A significant difference among the learning algorithms for the case of LAADR and LABANKS did not exist (see Table 2).
For the LAADR dataset, the relevant variables are market capitalization, law and order tradition, capital expenditure to long-term assets ratio, operating expenses to sales ratio, and debt to total assets ratio.
Comparing the main variables selected for LAADR and LABANKS (see Table 3), the main distinctive variable is the size of the company measured by the logarithm of market capitalization for LAADR and the equity index for LABANKS.
The accounting indicators, capital expenditures to long-term assets ratio, operating expenses to sales ratio, and debt to total assets ratio play a central role in the case of LAADR, and long-term assets to deposits ratio in the case of LABANKS.
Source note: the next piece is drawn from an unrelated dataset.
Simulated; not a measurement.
{"formula": "CdZn2Te3", "space_group": "Cc", "property": "surface energy and band edges", "of": {"face": "(1 0 1)", "terminations": ["Te, with CdZn2Te at 0.10 Å beneath it as cut", "Te, with CdZn2Te at 0.10 Å beneath it as cut"]}, "method": {"name": "r²SCAN+rVV10 on a slab, with HSE06 for the band edges that are marked so", "program": "dft", "known_error": "In our tests on ten faces, ionisation energies were on average 0.4 eV off in HSE06 and 0.8 in r²SCAN, and up to 1.1 and 1.7 too low (MgO), and seven faces' affinities 0.3 and 0.4 eV off on average, and up to 0.9 and 1.2; the surface energy is untested."}, "notes": ["The cut breaks 4.9 Zn–Te (2.63 to 2.65 Å) and 2.4 Cd–Te (2.80 to 2.81 Å) bonds per nm², for the two new faces together.", "The slab's two sides end in the same planes, but their atoms may lie differently, so its energy and stress are their means, and any pair of numbers has one for each.", "The slab is bare and stoichiometric. A learned potential (PET-OMat) chose its cut and starting positions, from which r²SCAN+rVV10 relaxed it, with its middle held. A reconstruction may have been missed.", "The remaining notes are on the crystal's structure and ground state.", "The gap in r²SCAN+rVV10 is typically 20 to 30% too narrow, by our tests.", "With spin–orbit coupling a gap in r²SCAN+rVV10 is usually too narrow, so it needn't be nearer the real one than the gap without."], "values": {"mean_surface_energy_J_per_m2": 0.41, "ionisation_energy_eV": [5.4, 5.44], "electron_affinity_eV": [3.84, 3.88], "ionisation_energy_hse06_eV": [5.65, 5.68], "electron_affinity_hse06_eV": [3.64, 3.67], "mean_tensile_surface_stress_averaged_over_directions_N_per_m": 0.3, "outer_atoms_move_out_from_slab_middle_A": [{"Te": 0.18}, {"Te": 0.25}]}, "structure": {"cell": {"a": 7.614, "b": 13.23, "c": 7.596, "beta": 109.18}, "sites": [["Cd", "4a", 0, 0.086, 0], ["Zn", "4a", 0.0006, 0.4169, 0.0019], ["Zn", "4a", 0.0008, 0.2542, 0.5026], ["Te", "4a", 0.1092, 0.4183, 0.3699], ["Te", "4a", 0.133, 0.2598, 0.8716], ["Te", "4a", 0.1357, 0.0927, 0.3904]], "relaxed_in": "r²SCAN+rVV10", "starting_structure": "a calculated one from the Alexandria database", "slab": {"atoms": 96, "thickness_A": 17.6, "surface_cell": {"a": 12.4, "b": 13.23, "gamma": 90.0}}}, "ground_state": {"method": "r²SCAN+rVV10", "program": "dft", "energy_above_hull_meV_per_atom": 5, "magnetic_order": "none"}, "notes_on_the_results": {"notes": ["The values leave out spin–orbit coupling, which takes the crystal's gap from 1.56 to 1.29 eV, and can move both band edges."]}, "run_times": {"this_property": ["The learned potential PET-OMat, first guess at the structure, which DFT may not use (12 atoms): 9 s on 4 vCPUs (AMD EPYC).", "The learned potential PET-OMat, screening and relaxations of candidate slabs, 3 runs (at most 128 atoms): from 46 s (1 face) to 2.8 min (14 faces) on 16 vCPUs, summing to 4.8 min.", "r²SCAN+rVV10 relaxation in a fixed cell, 2 runs (9 k-points, cell with vacuum, 5 steps): 1.9 min (36 atoms) and 2.4 min (24 atoms) on 4 vCPUs.", "r²SCAN+rVV10 relaxation in a fixed cell (60 atoms, 3 k-points, cell with vacuum, 4 steps): 8 s on one H100 GPU.", "r²SCAN+rVV10 single point, 6 runs: from 18 s (12 atoms, 33 k-points) to 73 s (12 atoms, 44 k-points) on 4 vCPUs, summing to 4.0 min.", "r²SCAN+rVV10 single point, 2 runs (3 k-points, cell with vacuum): 30 s (60 atoms) and 53 s (96 atoms) on 16 vCPUs (AMD EPYC).", "r²SCAN+rVV10 single point (96 atoms, 4 k-points, cell with vacuum): 5 s on one H100 GPU.", "r²SCAN+rVV10 single point with band energies, 3 runs (cell with vacuum): from 56 s (36 atoms, 9 k-points, bands at 20 k-points) to 4.8 min (96 atoms, 4 k-points, bands at 12 k-points) on 16 vCPUs (AMD EPYC), summing to 9.3 min.", "HSE06 single point (12 atoms, 3×3×3 k-mesh): 20 s on 16 vCPUs (AMD EPYC).", "r²SCAN+rVV10 single point with band energies (12 atoms, 3×3×3 k-mesh, bands at 1 k-point): 27 s on 4 vCPUs (AMD EPYC 7R13).", "HSE06 single point (24 atoms, 4 k-points, cell with vacuum): 5.7 min on 16 vCPUs (AMD EPYC).", "r²SCAN+rVV10 relaxation in a fixed cell, 3 runs (cell with vacuum): from 1.8 min (60 atoms, 4 k-points, 4 steps) to 2.5 min (96 atoms, 4 k-points, 5 steps) on 16 vCPUs (AMD EPYC), summing to 6.7 min.", "r²SCAN+rVV10 single point, 5 runs (cell with vacuum): from 22 s (60 atoms, 1 k-point) to 82 s (96 atoms, 4 k-points) on 16 vCPUs (AMD EPYC), summing to 4.2 min.", "HSE06 single point, 2 runs (60 atoms, cell with vacuum): 78 s (1 k-point) and 2.6 min (2 k-points) on 16 vCPUs (AMD EPYC).", "Together these used 10 vCPU-hours and 13 s of an H100.", "These runs were for 3 cuts of its faces together."]}}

Corporate governance variables seem to be more important for LABANKS than for LAADR. Government entities supervise and regulate banks intensely.
The participation of outside directors is the second most importantvariable for LAADR. The finance literature indicated that outside directors supervise managers (Weisbach, 1988; Shivdasani 1993).
In LAADR and LABANKS, insiders' equity ownership is also a relevant variable that affects performance.
The law and order tradition also has a negative relationship with performance for the LAADR. Large Latin American companies probably perform better in environments with a weak legal structure, with less of a tradition of law and order, and with higher levels of corruption because of the close family relationships that help influence government decisions in their favor.
In the case of LAADR and LABANKS, the limited impact of the size of the board of directors and the composition of the board (percent of outsiders) on performance and efficiency give findings similar to what previous studies have indicated for the USA.